Passage ▸
BEGIN

Following a competitive national search, Yeshiva University has appointed Rebecca Cypess, PhD, the new dean of Yeshiva College and Stern College for Women. An accomplished and visionary educational leader, Dr. Cypess is currently the Associate Dean for Academic Affairs at Mason Gross School of the Arts at Rutgers University, where she is also founding co-chair of J-FAS (Rutgers Jewish Faculty, Administrators, and Staff), which combats antisemitism and anti-Israel bias on campus. Dr. Cypess will assume her new position on July 1, 2024.

Dr. Cypess succeeds long-time Dean Karen Bacon — legendary in her commitment to students — who will become the Associate Vice President for Academic Affairs. “Karen’s contributions to YU are so profound and meaningful that they cannot be quantified or even simply explained,” said Dr. Selma Botman, YU Provost and Vice President for Academic Affairs. “I am truly excited that she is joining the Office of Academic Affairs, where she will lend her wisdom and experience to all the schools and colleges of YU.”

Dr. Cypess is the ideal choice for YU, said Dr. Botman. “She is mission aligned, deeply committed to excellence, and filled with dynamism. She has a winning personality that will fit right into the culture of YU.”

A renowned music scholar, professor, researcher, and performer with a master’s degree from YU’s Bernard Revel Graduate School of Jewish Studies, another from the Royal College of Music (London), and a PhD from Yale University, Dr. Cypess comes to YU with a diverse and unique skillset and a passionate personal and professional mission.

"As an Orthodox Jew deeply committed to higher education, I am honored to be afforded this once-in-a-lifetime opportunity," she said. "I care deeply about YU. Since its founding, this institution has been critical to Jewish life in the United States, and I am eager to support its ongoing success and vitality.”

END

Use the announcement about Yeshiva University's new dean to answer these questions.
(a) On what date will Dr. Cypess assume her new position?
(b) What post will Karen Bacon take up?
(c) Which university awarded Dr. Cypess her PhD?

Dataset content ▸
BEGIN

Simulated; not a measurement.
{"formula": "LaMnGa4", "space_group": "Cmcm", "property": "electric field gradients and quadrupole couplings", "method": {"name": "r²SCAN", "program": "dft", "known_error": "In our tests on 74 crystals, none a known magnet or with a U, 83 quadrupole couplings lay typically 10% from the measured ones, but small ones can be far off, and in four salts with nearly degenerate d orbitals Fe's Mössbauer splittings were mostly 1.6 to 3 times too large."}, "notes": ["The gradients are for atoms at rest. Vzz is the tensor's principal value of largest size. A coupling is the size of eQVzz/h, for the isotope's tabulated quadrupole moment Q (Stone, IAEA, INDC(NDS)-0833, 2021). A site's number counts its element's sites in the structure's order.", "The gradients are those of the magnetic state, whose order, uneven filling of the orbitals or slight distortion can give a site a gradient or an asymmetry that the structure's symmetry forbids. Where it makes a site's atoms differ, the largest is given. An NQR line leaves out the hyperfine field of that order, which would split it.", "The remaining notes are on the crystal's structure and ground state.", "r²SCAN can give a metal moments that are too large, or that the real one lacks, and can choose the wrong order."], "caution": "Some of these results are doubtful; see the notes after them.", "structure": {"cell": {"a": 4.314, "b": 16.41, "c": 6.575}, "sites": [["La", "4c", 0, 0.3887, 0.25], ["Mn", "4c", 0, 0.7274, 0.25], ["Ga", "4a", 0, 0, 0], ["Ga", "4c", 0, 0.576, 0.25], ["Ga", "8f", 0, 0.1783, 0.0556]], "relaxed_in": "r²SCAN", "starting_structure": "a guess, made by putting other elements into a known structure and scaling its cell"}, "values": {"sites": {"La": {"Vzz_1e21_V_per_m2": -4.15, "asymmetry": 0.19, "isotope": "139La", "quadrupole_coupling_size_MHz": 20.7, "highest_NQR_line_MHz": 4.41}, "Mn": {"Vzz_1e21_V_per_m2": -2.96, "asymmetry": 0.09, "isotope": "55Mn", "quadrupole_coupling_size_MHz": 23.6, "highest_NQR_line_MHz": 7.06}, "Ga1": {"Vzz_1e21_V_per_m2": 4.93, "asymmetry": 0.87, "Vzz_axis": "at 55° to its shortest bond (to Ga)", "isotope": "69Ga", "quadrupole_coupling_size_MHz": 20.4, "highest_NQR_line_MHz": 11.4}, "Ga2": {"Vzz_1e21_V_per_m2": -8.1, "asymmetry": 0.78, "Vzz_axis": "along b (towards a neighbouring Mn)", "isotope": "69Ga", "quadrupole_coupling_size_MHz": 33.5, "highest_NQR_line_MHz": 18.4}, "Ga3": {"Vzz_1e21_V_per_m2": 6.87, "asymmetry": 0.66, "Vzz_axis": "at 45° to its shortest bond (to Mn)", "isotope": "69Ga", "quadrupole_coupling_size_MHz": 28.4, "highest_NQR_line_MHz": 15.2}}}, "ground_state": {"method": "r²SCAN", "program": "dft", "energy_above_hull_meV_per_atom": 97, "magnetic_order": "antiferromagnetic"}, "notes_on_the_results": {"notes": ["By Löwdin's projections, Ga1's p orbital along the axis of Vzz holds 0.55 electrons, and the two across it 0.67 each on average; Ga2's p orbital along the axis of Vzz holds 0.78 electrons, and the two across it 0.62 each on average; Ga3's p orbital along the axis of Vzz holds 0.68 electrons, and the two across it 0.81 each on average. These counts move charge from anions to cations, so they compare only between sites with like neighbours, and to about 0.03 electron. In our tests an imbalance of under 0.2 electron followed the gradient poorly.", "At La and Mn, a coarser mesh of k-points may change the gradient by up to a quarter, or by 0.04 × 10²¹ V/m² where it is small.", "Where the asymmetry is near 1, Vzz's sign and axis say little."]}, "run_times": {"this_property": ["r²SCAN single point with electric field gradients, 2 runs (24 atoms, spin-polarised): 55 s (192 k-points) and 86 s (420 k-points) on 16 vCPUs (AMD EPYC).", "r²SCAN single point (24 atoms, 192 k-points, spin-polarised): 85 s on 16 vCPUs (AMD EPYC).", "Together these used 60 vCPU-minutes."]}}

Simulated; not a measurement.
{"formula": "AgCuCr4Se8", "space_group": "F-43m", "property": "Bader charges", "method": {"name": "r²SCAN, with Bader's analysis of the density", "program": "our DFT code", "known_error": "In our tests on over 100 crystals, our DFT code's and VASP's mean charges of an element differed by 0.01 e in the median, and by about 0.3 e at most, in perchlorates, where our DFT code's match a calculation with all the electrons."}, "notes": ["Sites are numbered by element in the order of the structure's list, and are given only where an element's atoms differ by 0.05 e or more.", "A Bader charge is not an oxidation state: in a salt it's usually smaller, and in an alloy it also counts how the atoms share the space.", "Our own script averages the atoms' charges, and gives any maximum of the density on a bond between two like atoms of a non-metal or metalloid to those atoms.", "Electrons between the atoms, as in an electride, count as an atom's unless the density has a maximum there.", "The remaining notes are on the crystal's structure and ground state.", "Without a U, r²SCAN can turn an insulating sulfide or selenide with moments into a metal, as r²SCAN did GaV₄S₈ in our tests, though most such metals had no gap in HSE06 either.", "r²SCAN can give a metal moments that are too large, or that the real one lacks, and can choose the wrong order."], "values": {"mean_charges_e": {"Ag": 0.36, "Cu": 0.52, "Cr": 1.24, "Se": -0.73}, "charges_of_unlike_sites_e": {"Se1": -0.77, "Se2": -0.69}, "mean_basin_volumes_Å3": {"Ag": 21.6, "Cu": 15.4, "Cr": 10.7, "Se": 26.5}}, "structure": {"cell": {"a": 10.527}, "sites": [["Ag", "4a", 0, 0, 0], ["Cu", "4c", 0.25, 0.25, 0.25], ["Cr", "16e", 0.6241, 0.6241, 0.6241], ["Se", "16e", 0.3824, 0.3824, 0.3824], ["Se", "16e", 0.8618, 0.8618, 0.8618]], "relaxed_in": "r²SCAN", "starting_structure": "a guess, made by putting other elements into another crystal's structure, and relaxing or resizing it with learned potentials"}, "ground_state": {"method": "r²SCAN", "program": "our DFT code", "energy_above_hull_meV_per_atom": 8, "magnetic_order": "ferromagnetic"}, "notes_on_the_results": {"notes": ["The remaining notes are on the crystal's structure and ground state.", "The ground state's Fermi level lies about 0.6 eV below a gap of about 0.5 eV, with 2 holes between them for every 14 atoms."]}, "run_times": {"this_property": ["Our DFT code, r²SCAN single point with Bader charges (14 atoms, 7×7×7 k-mesh, spin-polarised): 43 s on 16 vCPUs (AMD EPYC)."]}}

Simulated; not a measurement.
{"formula": "Zr4CoCuAs2", "space_group": "Pm", "property": "magnetic moments under pressure", "method": {"name": "r²SCAN, from cells of slightly less and more volume with the shape and atoms relaxed, at 0 K", "program": "dft", "known_error": "In our tests of r²SCAN on three strongly magnetic metals, the net moment's fall with pressure was within 12% of the measured one in two of them, but three times too small in YFe₂, and in 29 crystals whose d ln m/d ln V was 1 or more, another meta-GGA found no magnetic order in half, and typically differed by a factor of two in the rest."}, "notes": ["The remaining notes are on the crystal's structure and ground state.", "r²SCAN puts the magnetic metals Cr, Fe and Co too low in energy beside many of their compounds, so one that has been made can seem unstable, most of all where that element is among its competing phases."], "caution": "The crystal's structure or ground state is in some doubt; see the notes after the results.", "structure": {"cell": {"a": 5.346, "b": 3.722, "c": 7.639, "beta": 109.75}, "sites": [["Zr", "1a", 0, 0, 0], ["Zr", "1a", 0.4884, 0, 0.5035], ["Zr", "1b", 0.0742, 0.5, 0.6571], ["Zr", "1b", 0.5511, 0.5, 0.1349], ["Co", "1a", 0.4056, 0, 0.8729], ["Cu", "1b", 0.1441, 0.5, 0.2833], ["As", "1a", 0.913, 0, 0.3661], ["As", "1b", 0.6417, 0.5, 0.7847]], "relaxed_in": "r²SCAN", "starting_structure": "a calculated one from the Open Quantum Materials Database"}, "values": {"log_moment_slope_with_log_volume": 2.93, "hydrostatic_bulk_modulus_GPa": 140}, "ground_state": {"method": "r²SCAN", "program": "dft", "energy_above_hull_meV_per_atom": 29, "magnetic_order": "antiferromagnetic"}, "notes_on_the_results": {"notes": ["With 2% less and more volume (steps of 0.02 in ln V), and the shape and atoms relaxed, in the same magnetic order, the pressure changes by +2.91 and −2.67 GPa, which is a bulk modulus of 140 GPa. Each 1% of volume changes a by 0.30%, b by 0.30% and c by 0.36%, and the angles too.", "The integral of the spin density's size, which is 0.23 μB per atom, changes by −6.12% when squeezed and by +5.60% when stretched, so d ln m/d ln V is 2.93.", "The remaining notes are on the crystal's structure and ground state.", "Only some starts reach its moments, and DFT often gives such a metal moments that the real one lacks, so this one's may not be real."]}, "run_times": {"this_property": ["r²SCAN relaxation in a fixed cell, 7 runs (16 atoms, 384 k-points, spin-polarised): from 2.1 min (2 steps) to 3.8 min (4 steps) on 16 vCPUs (AMD EPYC), summing to 21 min."]}}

END

Task solution ▸
(a) July 1, 2024
(b) Associate Vice President for Academic Affairs
(c) Yale University